The most delicious, harmonious blend of ingredients that will whisk you away to a Polynesian luau in Hawaii.
- 1 Large package chicken thighs, wings, breasts (or combination)
- 1/4 Cup pureed pineapple (pulse about 1/2 cup fresh pineapple in a food processor with a Tablespoon or 2 of water)
- 1 /3 Cup white wine
- 1/2 Cup chicken broth
- 1/4 Cup Tamari (organic soy sauce)
- 1/4 Cup ketchup
- 1/4 Cup Brown Sugar
- 1/2 teaspoon dried Ginger
- 1 – 2 drops Worcestershire sauce
- 1 Tablespoon Olive oil
- Wash chicken parts and pat dry with paper towels. Place in a large baking dish or bowl.

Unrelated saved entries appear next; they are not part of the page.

| Compound | Space group | Case | experimental value | Theory | Remark | Result |
|---|---|---|---|---|---|---|
| TiCuTlS3 | No. 36 | temperature: 300 | - | Boltzmann equation in r2SCAN+rVV10 | - | mean κ_lat at room temperature obtained by solving the phonon Boltzmann equation with r2SCAN force constants 1.36 W/m·K; minimum over directions of the lattice thermal conductivity (LTC) at room temperature using r²SCAN with a dispersion correction 0.47 W/m·K; lattice thermal conductivity anisotropy κ_max/κ_min at room temperature (dispersion-corrected r2SCAN) 5.73; mean relative phonon linewidth at room temperature (dispersion-corrected r2SCAN) 4.8 %; fractional contribution of intermode tunnelling to κph at room temperature from the phonon Boltzmann equation in r2SCAN 12.00 % |
| PbHg2O4 | Pbam | temperature: 300 | - | Boltzmann equation in r2SCAN | without scattering by electrons | mean κ_lat at room temperature obtained by solving the phonon Boltzmann equation with r2SCAN force constants 1.96 W/m·K; lattice thermal conductivity along the least conductive direction at room temperature (r2SCAN) 1.56 W/m·K; maximum-to-minimum directional phonon thermal conductivity ratio at room temperature from the r²SCAN functional 1.74 |
| Bi2TeS2 | R-3m | temperature: 300 | - | Boltzmann equation in r2SCAN+rVV10 | - | mean κ_lat at room temperature obtained by solving the phonon Boltzmann equation with r2SCAN force constants 1.85 W/m·K; smallest principal value of the lattice thermal conductivity tensor at room temperature from the Boltzmann transport equation with r²SCAN 0.77 W/m·K; max/min LTC anisotropy at room temperature (DFT-r2SCAN + BTE) 3.12; r2SCAN BTE mode-averaged phonon linewidth normalized by frequency at room temperature 4.49 %; fractional contribution of intermode tunnelling to κph at room temperature from the phonon Boltzmann equation in r2SCAN 8.41 % |
| NaCl-type SrO | - | temperature: 300 | thermal conductivity = 10 W/(m K) (ceramic, 298 K) | Boltzmann equation in r2SCAN | - | mean κ_lat at room temperature obtained by solving the phonon Boltzmann equation with r2SCAN force constants 13.35 W/m·K; smallest principal value of the lattice thermal conductivity tensor at room temperature from the Boltzmann transport equation with r²SCAN 13.35 W/m·K; max/min LTC anisotropy at room temperature (DFT-r2SCAN + BTE) 1.00; mode-averaged phonon linewidth normalized by frequency at room temperature with the r2SCAN meta-GGA 2.9 %; fractional contribution of intermode tunnelling to κph at room temperature from the phonon Boltzmann equation in r2SCAN 0.83 % |
| MoMg3O6 | No. 148 | temperature: 300 | - | Boltzmann equation in r2SCAN | - | mean κ_lat at room temperature obtained by solving the phonon Boltzmann equation with r2SCAN force constants 3.27 W/m·K; lattice thermal conductivity along the least conductive direction at room temperature (r2SCAN) 3.06 W/m·K; maximum-to-minimum directional phonon thermal conductivity ratio at room temperature from the r²SCAN functional 1.1; mode-averaged phonon linewidth normalized by frequency at room temperature with the r2SCAN meta-GGA 4.7 %; fractional contribution of intermode tunnelling to κph at room temperature from the phonon Boltzmann equation in r2SCAN 27.54 % |
| Zn5Se4S | No. 82 | temperature: 300, grain: 20 | - | Boltzmann equation in r2SCAN | - | mean κ_lat at room temperature obtained by solving the phonon Boltzmann equation with r2SCAN force constants 16.53 W/m·K; smallest principal value of the lattice thermal conductivity tensor at room temperature from the Boltzmann transport equation with r²SCAN 15.69 W/m·K; max/min LTC anisotropy at room temperature (DFT-r2SCAN + BTE) 1.08; r2SCAN BTE mode-averaged phonon linewidth normalized by frequency at room temperature 1.15 %; fractional contribution of intermode tunnelling to κph at room temperature from the phonon Boltzmann equation in r2SCAN 0.98 %; r²SCAN κl,avg at room temperature and grain size d = 20 nm 2.99 W/m·K |
| Be3ZnTe4 | No. 121 | temperature: 300 | - | Boltzmann equation in r2SCAN | - | mean κ_lat at room temperature obtained by solving the phonon Boltzmann equation with r2SCAN force constants 21.53 W/m·K; smallest principal value of the lattice thermal conductivity tensor at room temperature from the Boltzmann transport equation with r²SCAN 20.14 W/m·K; max/min LTC anisotropy at room temperature (DFT-r2SCAN + BTE) 1.10; mode-averaged phonon linewidth normalized by frequency at room temperature with the r2SCAN meta-GGA 0.4 %; fractional contribution of intermode tunnelling to κph at room temperature from the phonon Boltzmann equation in r2SCAN 0.35 % |
| HgMgTe2 | No. 122 | temperature: 300 | - | Boltzmann equation in r2SCAN+rVV10 | - | mean κ_lat at room temperature obtained by solving the phonon Boltzmann equation with r2SCAN force constants 0.71 W/m·K; minimum over directions of the lattice thermal conductivity (LTC) at room temperature using r²SCAN with a dispersion correction 0.71 W/m·K; max/min LTC anisotropy at room temperature (DFT-r2SCAN + BTE) 1.03; r2SCAN BTE mode-averaged phonon linewidth normalized by frequency at room temperature 4.95 %; fractional contribution of intermode tunnelling to κph at room temperature from the phonon Boltzmann equation in r2SCAN 12.04 % |
| Y2SiTe | No. 141 | temperature: 300, grain: 20 | - | Boltzmann equation in r2SCAN+rVV10 | without scattering by electrons; metallic, and in good metals electrons carry most of the heat; the lattice part leaves out scattering by electrons, so may be too high | mean κ_lat at room temperature obtained by solving the phonon Boltzmann equation with r2SCAN force constants 13.29 W/m·K; smallest principal value of the lattice thermal conductivity tensor at room temperature from the Boltzmann transport equation with r²SCAN 10.34 W/m·K; max/min LTC anisotropy at room temperature (DFT-r2SCAN + BTE) 1.43; average κ_lat (r2SCAN+vdW, 300 K, grain size 20 nm) 4.54 W/m·K |
| Cu2CdSnTe2S2 | C2 | temperature: 300 | - | Boltzmann equation in r2SCAN | - | mean κ_lat at room temperature obtained by solving the phonon Boltzmann equation with r2SCAN force constants 3.98 W/m·K; smallest principal value of the lattice thermal conductivity tensor at room temperature from the Boltzmann transport equation with r²SCAN 3.55 W/m·K; max/min LTC anisotropy at room temperature (DFT-r2SCAN + BTE) 1.19; mode-averaged phonon linewidth normalized by frequency at room temperature with the r2SCAN meta-GGA 2.2 %; fractional contribution of intermode tunnelling to κph at room temperature from the phonon Boltzmann equation in r2SCAN 1.68 % |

- Whisk the ingredients for the marinade together in a small bowl and pour 3/4 of it over the chicken and allow to marinade for at least 30 minutes, although overnight is best. Reserve 1/4.
- Bring the remaining 1/4 marinade to a boil in a small saucepan and gently simmer to reduce it until it is thick and glossy.
- When ready, place the chicken over a grill that has been preheated to 400°F . Grill the chicken over medium/high heat for about 40 minutes (if using bone in thighs), turning and basting with the reduced marinade until chicken is done.
- Pour any remaining marinade over the chicken just before serving.